The deal to bring the iPhone to Verizon is a big one. Verizon customers have been waiting for years, and the company should see a boost in the number of subscribers that it adds.
The consensus is that, in the end, this will be a positive for Verizon . But in the near term, most likely, it won't see a boost in terms of earnings. Just the opposite, in fact.
"In the early phases of their [iPhone, manufactured by Apple] deployment, most of the subsidies are going to dilute Verizon's earnings," said Chandan Sarkar from Auriga.
It's simple math. Although official figures are not released, it's believed that Verizon is paying an iPhone subsidy between $350-400 per device. Basically, Verizon pays Apple a certain amount for the phone and then sells it at a discount to the customer. The difference is the amount that Verizon—and its shareholders—have to absorb.
"The Street is modeling about $2.25 in earnings for 2011 for Verizon, Sarkar said. "We think that number is going to come down by about 15-20 cents once the impact of these iPhones are fully incorporated into Street models."
In terms of 2011 sales projections for the Verizon iPhone, the analyst community has a huge range right now.
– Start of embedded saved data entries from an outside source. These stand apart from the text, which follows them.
First-principles data

1. amorphous InGaZnO4 with 6.9 OH per nm², surface Ga atom (bonded to 5 O; 4.4 Å below the adsorbate-free surface's top heavy atom) beside intact adsorbed Si2Cl6, coverage 0.86 per nm²: PBEsol ΔSCF on r²SCAN+rVV10 geometries (remark: its lab check passed, but had no case like this; one small patch, and a learned potential made the glass; the surface is metastable, as it has a lower form; at best metastable, as a reacted form is lower; a bond of the surface opens) ΔBE(Ga 2p3/2) vs. the substrate peak -0.05 eV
First-principles data

Calculations on Zr3Nb2MoN6 in P3m1, trigonal with MACE-MPA-0 (machine-learned potential) yield a formation energy of -1.21 eV per atom.
Calculations on ordered Cs0.5K0.5HS in Pm, monoclinic ((100) in-plane biaxial strain of -2%) with optB88-vdW yield a volume of 26.3 Å³ per atom.
Calculations on AuMnO2 in C2/m, monoclinic (lattice fixed to that of AgMnO2) with r²SCAN (remark: without LO-TO splitting) yield a highest zone-center phonon frequency of 626 cm⁻¹.
Calculations on Zr6Ag3Al2In in Cmmm with GGA-PBEsol yield a density of states within about 0.4 eV of the Fermi level of 0.742 states/eV per atom, a highest zone-centre vibration of the computed cell of 290.9 cm⁻¹ and an energy of mixing from Zr2AgAl and Zr2AgIn in the P4/mmm structure of 7.53 meV/atom.
With r2SCAN+SOC, we obtain for Mo4Al in I4/m a density of states within about 0.2 eV of the Fermi level of 0.533 states/eV per atom.
Calculations on ordered CdS0.25Se0.5Te0.25 in R3m, rhombohedral with r²SCAN yield a density of 6.772 g/cm³, a mean distance to the nearest neighbour of 2.835 Å, a lattice constant a of 4.039 Å, a lattice constant c of 39.95 Å and a mean distance from the Cd site to its first shell of neighbours of 2.848 Å.
With EAM (force field), we obtain for Zr2CuPdAl2 in C2/m, monoclinic (remark: without LO-TO splitting) a highest zone-center phonon frequency of 387 cm⁻¹.
With mBJ, we obtain for Na3Ag2AuC6 in C2/m, monoclinic a mean electron effective mass of 0.40 electron masses.
With HSE, we obtain for CuSbTe in C2/c, monoclinic (lattice fixed to that of AuSbTe) a theoretical smallest direct gap of 0.748 eV.
With LDA, we obtain for ordered Mg0.5Zn0.5Se in P-4m2, tetragonal a theoretical smallest direct gap of 1.772 eV.
Calculations on ordered Mg0.25Cd0.75Te0.75S0.25 in Cm, monoclinic with r²SCAN yield a static dielectric constant of 9.6.
Calculations on ordered HfS2Br1.5Cl0.5 in P1, triclinic with HSE06+D3 yield a theoretical band gap of 2.57 eV.
With PET-OMat-S (machine-learned potential), we obtain for RbZnSb in P-6m2 a formation energy of -0.37 eV per atom.
With optB88-vdW, we obtain for Ca2Cu3Sn in R-3m (remark: doubtful: it includes the strain energy of another functional's geometry) a formation energy of -0.28 eV per atom.
With HSE, we obtain for ordered PbZr0.5Hf0.5O3 in R3m, rhombohedral a mean electron effective mass of 0.36 electron masses.
With GGA-PBEsol, we obtain for BaMgCu2Al2 in P-3m1, trigonal (remark: without LO-TO splitting) a highest zone-center phonon frequency of 307 cm⁻¹.
Calculations on ordered TaCuSiAs0.5P0.5 in P4mm, tetragonal with HSE yield a bulk modulus of 160 GPa.
With r²SCAN, we obtain for ordered W0.5Mo0.5Rh in Pmm2, orthorhombic a volume of 14.5 Å³ per atom.
Calculations on Cs2RbRhF6 in R-3, rhombohedral (+2.25% [11-20]/[0001] shear strain) with DD-r2SCANH yield a theoretical smallest direct gap of 8.056 eV.
Calculations on Ag2ZnSnTe4 in I-4, tetragonal ((001) in-plane biaxial strain of +1.5%) with SOGGA yield an energy relative to the unstrained cell of 1.883 meV/atom and a mean in-plane stress, positive in tension of 0.659 GPa.
Calculations on YMoSi in P4/nmm, tetragonal with r²SCAN yield a theoretical band gap of 0.00 eV.
Calculations on K5AuO2S in P4/mmm, tetragonal with GGA-PBEsol yield a volume of 27.0 Å³ per atom.
With GGA-PBEsol, we obtain for Sc4In2YN7 in R3m, rhombohedral a lowest optical phonon at the zone centre (negative if imaginary) of 67.21 cm⁻¹, a mean electronic relative permittivity of 9.858, a mean lattice thermal conductivity at 300 K of 9.774 W/(m K), a lattice thermal conductivity across the c axis at 300 K of 11.15 W/(m K), a lattice thermal conductivity along the c axis at 300 K of 7.021 W/(m K) and a mean lattice thermal conductivity at 300 K with a single isotope of each element of 9.780 W/(m K).
Calculations on Ti6Fe4ZnIn in I4/mmm with AM05 yield a density of states within about 0.4 eV of the Fermi level of 0.740 states/eV per atom.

The low end is about 5 million units, while the highest is in the 13 million range. If the subsidy is approximately $400, the hit to Verizon could be over $5 billion.
Eventually, with income from long-term contracts and data plans, this will pay for itself, but in the near term, expect earnings estimates to come down for Verizon. For a stock that's been up more than 35 percent in the last six months, Verizon could be in for a breather.
"In the later phases of the deployment," Sarkar said, "say next year and beyond, it will start to become a positive slowly for Verizon."